Poster viewer distribution by SfN theme

by Scott Cole

This notebook describes the data collected on poster viewing at the 2016 Society for Neuroscience annual meeting. Specifically, we look at the distribution of viewers at each poster and how that varies with the neuroscience theme. This shows that the Development theme is substantially less popular than other themes, such as Cognition.

For more details, see the associated blog post at srcole.github.io.

0. Default imports


In [1]:
%config InlineBackend.figure_format = 'retina'
%matplotlib inline

import numpy as np
import scipy as sp
import matplotlib.pyplot as plt
from tools.plt import scatt_corr, unpair_2cond, scatt_2cond

import seaborn as sns
sns.set_style('white')

import pandas as pd

1. Load data


In [2]:
df = pd.DataFrame.from_csv('./posterviewers_theme.csv')

In [3]:
key_S = 'Session'
key_P = 'Poster number'
key_N = 'Number of people'
key_T = 'Minutes since 1pm'

2. Distributions of viewers for all posters


In [4]:
# Count missing and withdrawn posters
N_posters = len(df)
print '# of total posters:', N_posters

N_withdrawn = sum(df['Number of people']=='W')
print '# of withdrawn posters:', N_withdrawn, ',', np.round(100*N_withdrawn/float(N_posters),1),'%'

N_missing = sum(df['Number of people']=='99')
print '# of missing posters:', N_missing, ',', np.round(100*N_missing/float(N_posters),1),'%'

N_empty = sum(df['Number of people']=='0')
print '# of no viewers:', N_empty, ',', np.round(100*N_empty/float(N_posters),1),'%'

# Remove missing and withdrawn posters
df = df[df[key_N]!='W']
df = df[df[key_N]!='99']

# Convert observations to ints
df[key_N] = df[key_N].astype(int)

=== REQUIRED WORK ===
According to the notebook on poster viewing, which theme is substantially less popular than other themes, such as Cognition?

=== DATA SEGMENT ===
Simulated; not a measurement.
{"formula": "SrF2", "space_group": "P-62m", "property": "lattice thermal conductivity", "of": {"temperature_K": 300}, "method": {"name": "the phonons' Boltzmann equation with three-phonon, four-phonon and isotope scattering, and wave-like tunnelling between branches, on forces from r²SCAN", "program": "The DFT code, phono3py 4.13 and FourPhonon 1.3, with our own scripts for the force constants", "known_error": "In our test of r²SCAN near 300 K on 7 crystals with such strongly damped phonons, it was typically a factor of 1.4 from the measured value, and mostly too low."}, "notes": ["The conductivity is a mean over directions, for the perfect lattice as it is at 0 K, whether or not that survives to this temperature.", "The force constants were fitted to the forces in 100 randomly displaced supercells, with Born charges found by perturbation theory with r²SCAN.", "The strongest bonds set the cubic forces' share, which says little of a loosely held atom.", "The carriers' medians are weighted by the heat that each mode carries, and that of the free path needn't be the product of the other two. These medians follow whichever modes still carry the heat, so more scattering can raise them.", "Branches are counted from the lowest at each wavevector.", "The phonons' mesh has 1,215 wavevectors, and a listed mode's share of the heat is that of all its equivalent wavevectors together. The modes nearest Γ also stand for the longer waves that the mesh misses, so their shares, and those of the lowest frequencies, depend on the mesh.", "Tunnelling between branches is in the conductivity, and is left out of the shares of the heat and of the medians.", "An element's sites are numbered in the order in which the structure lists them.", "Wavevectors q are in the reciprocal axes of the conventional cell.", "The remaining notes are on the crystal's structure and ground state.", "The gap of a halide in r²SCAN is typically 25 to 35% too narrow, by our tests."], "caution": "Some of these results are doubtful; see the notes after them.", "structure": {"cell": {"a": 6.384, "c": 3.709}, "sites": [["Sr", "1a", 0, 0, 0], ["Sr", "2d", "1/3", "2/3", 0.5], ["F", "3f", 0.4131, 0, 0], ["F", "3g", 0.7432, 0, 0.5]], "relaxed_in": "r²SCAN", "starting_structure": "a calculated one from the Open Quantum Materials Database"}, "values": {"conductivity_W_per_m_K": 2.0, "conductivity_by_axis_W_per_m_K": {"a": 1.8, "b": 1.8, "c": 2.2}, "isotopically_pure_conductivity_W_per_m_K": 2.0, "conductivity_in_100_nm_grains_W_per_m_K": 1.7, "conductivity_by_axis_within_one_100_nm_grain_W_per_m_K": {"a": 1.6, "b": 1.6, "c": 2.0}, "frequency_below_which_heat_is_carried_in_100_nm_grains_cm-1": {"50%": 73, "90%": 274}, "percent_of_heat_by_the_lowest_three_branches_in_100_nm_grains": 57, "lattice_thermal_diffusivity_mm2_per_s": 0.76, "isochoric_heat_capacity_MJ_per_m3_K": 2.58, "heat_carriers": {"median_free_path_nm": 7.7, "median_speed_km_per_s": 2.8, "median_lifetime_ps": 2.3, "percent_of_heat_capacity_that_carries_half_the_heat": 1.2}, "frequency_below_which_heat_is_carried_cm-1": {"50%": 63, "90%": 249}, "percent_of_heat_by_frequency_cm-1": {"0 to 50": 41, "50 to 100": 29, "100 to 150": 13, "150 to 200": 4, "200 to 250": 4, "250 to 300": 4, "300 to 350": 4, "over 350": 3}, "percent_of_heat_by_branch": {"1": 15, "2": 30, "3": 18, "4": 8, "5": 3, "6": 3, "7 to 27": 22}, "modes_that_carry_the_most_heat": [{"branch": 2, "at": "q = (1/9, 0, 1/15)", "equivalent_wavevectors": 12, "frequency_cm-1": 26, "speed_km_per_s": 2.9, "lifetime_ps": 24, "percent_of_heat": 6.2}, {"branch": 3, "at": "q = (1/9, 0, 0)", "equivalent_wavevectors": 6, "frequency_cm-1": 36, "speed_km_per_s": 5.2, "lifetime_ps": 12, "percent_of_heat": 5.9}, {"branch": 2, "at": "q = (1/9, 0, 0)", "equivalent_wavevectors": 6, "frequency_cm-1": 20, "speed_km_per_s": 3.0, "lifetime_ps": 29, "percent_of_heat": 4.7}, {"branch": 3, "at": "q = (1/9, 0, 1/15)", "equivalent_wavevectors": 12, "frequency_cm-1": 47, "speed_km_per_s": 5.0, "lifetime_ps": 4.3, "percent_of_heat": 3.3}, {"branch": 3, "at": "q = (0, 0, 1/15)", "equivalent_wavevectors": 2, "frequency_cm-1": 32, "speed_km_per_s": 5.2, "lifetime_ps": 17, "percent_of_heat": 2.7}, {"branch": 1, "at": "q = (1/9, 0, 1/15)", "equivalent_wavevectors": 12, "frequency_cm-1": 26, "speed_km_per_s": 2.8, "lifetime_ps": 11, "percent_of_heat": 2.5}, {"branch": 1, "at": "q = (1/9, 0, 0)", "equivalent_wavevectors": 6, "frequency_cm-1": 19, "speed_km_per_s": 2.8, "lifetime_ps": 15, "percent_of_heat": 2.2}, {"branch": 2, "at": "q = (1/9, 1/9, 2/15)", "equivalent_wavevectors": 12, "frequency_cm-1": 49, "speed_km_per_s": 2.9, "lifetime_ps": 7.3, "percent_of_heat": 1.4}], "heat_capacity_weighted_anharmonic_linewidth_percent_of_frequency": 5.3, "cubic_forces_at_classical_thermal_displacements_percent_of_harmonic": 19, "four_phonon_percent_of_heat_carrying_phonons_scattering": 14, "tunnelling_percent_of_conductivity": 20}, "measured": ["Measured on SrF2 (cubic, Fm-3m): thermal conductivity 8.3 W/(m K) (single crystal, 300 K).", "Measured on SrF2 (Fm-3m): thermal conductivity 0.1 W/(cm K).", "Measured on SrF2 (Fm-3m): thermal conductivity 9.9 W/(m K) (295 K).", "Measured on SrF2 (Fm-3m): thermal conductivity 8 W/(m K) (undoped)."], "ground_state": {"method": "r²SCAN", "program": "dft", "energy_above_hull_meV_per_atom": 33, "magnetic_order": "none"}, "notes_on_the_results": {"notes": ["The conductivity would be 14% higher without four-phonon scattering, and unchanged in the relaxation-time approximation.", "Our own correction for the longest sound waves, which phono3py's mesh samples poorly, gives 10% of the conductivity.", "The grains' walls are taken to scatter every phonon. The conductivity in grains includes 0.40 W/(m K) of tunnelling, which was calculated again with the walls' scattering added to the modes' widths. The values by axis within one grain include tunnelling.", "Tunnelling isn't calculated again for the mean values without four-phonon scattering and with one isotope of each element, but is held at 0.40 W/(m K).", "By the fitted force constants, the lowest optical mode at Γ is 64 cm⁻¹, moving the atoms mostly along c, with 100% of its kinetic energy on Sr (100% on Sr2); and the lowest mode of the waves that double the cell, at M, is 61 cm⁻¹, moving the atoms mostly along c, with 94% of its kinetic energy on Sr (89% on Sr2). A mode can be low because its atoms are heavy, so these shares needn't show which atom is held most loosely.", "At 300 K its phonons are strongly damped. Heat then also shifts their frequencies, which is left out, and can change the value by a third or more.", "A separate calculation of its harmonic spectrum, by frozen waves, found no imaginary mode at its own wavevectors.", "The remaining notes are on the crystal's structure and ground state.", "The crystal lies 33 meV per atom above another structure of this formula, a measured one (COD 9009043) in space group Fm-3m."]}, "run_times": {"this_property": ["Drawing of randomly displaced supercells: 1 s on 4 vCPUs (Intel Xeon).", "r²SCAN single point, 104 runs: from 6 s (27 atoms, 8 k-points) to 33 s (45 atoms, 2×2×2 k-mesh) on 4 vCPUs (Intel Xeon), summing to 22 min.", "r²SCAN DFPT permittivity and Born charges with their ground state (9 atoms, 96 k-points, further k-points of its own for the field's response): 13 s on 4 vCPUs (Intel Xeon).", "phono3py and FourPhonon, phonon Boltzmann transport with three-phonon scattering and randomly sampled four-phonon processes, after a fit of force constants to given forces (9 atoms, 1,215 three-phonon q-points): 3.2 min on 16 vCPUs (AMD EPYC).", "Together these used 2.3 vCPU-hours."]}}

=== ANSWER FOR THIS EXERCISE ===
The Development theme.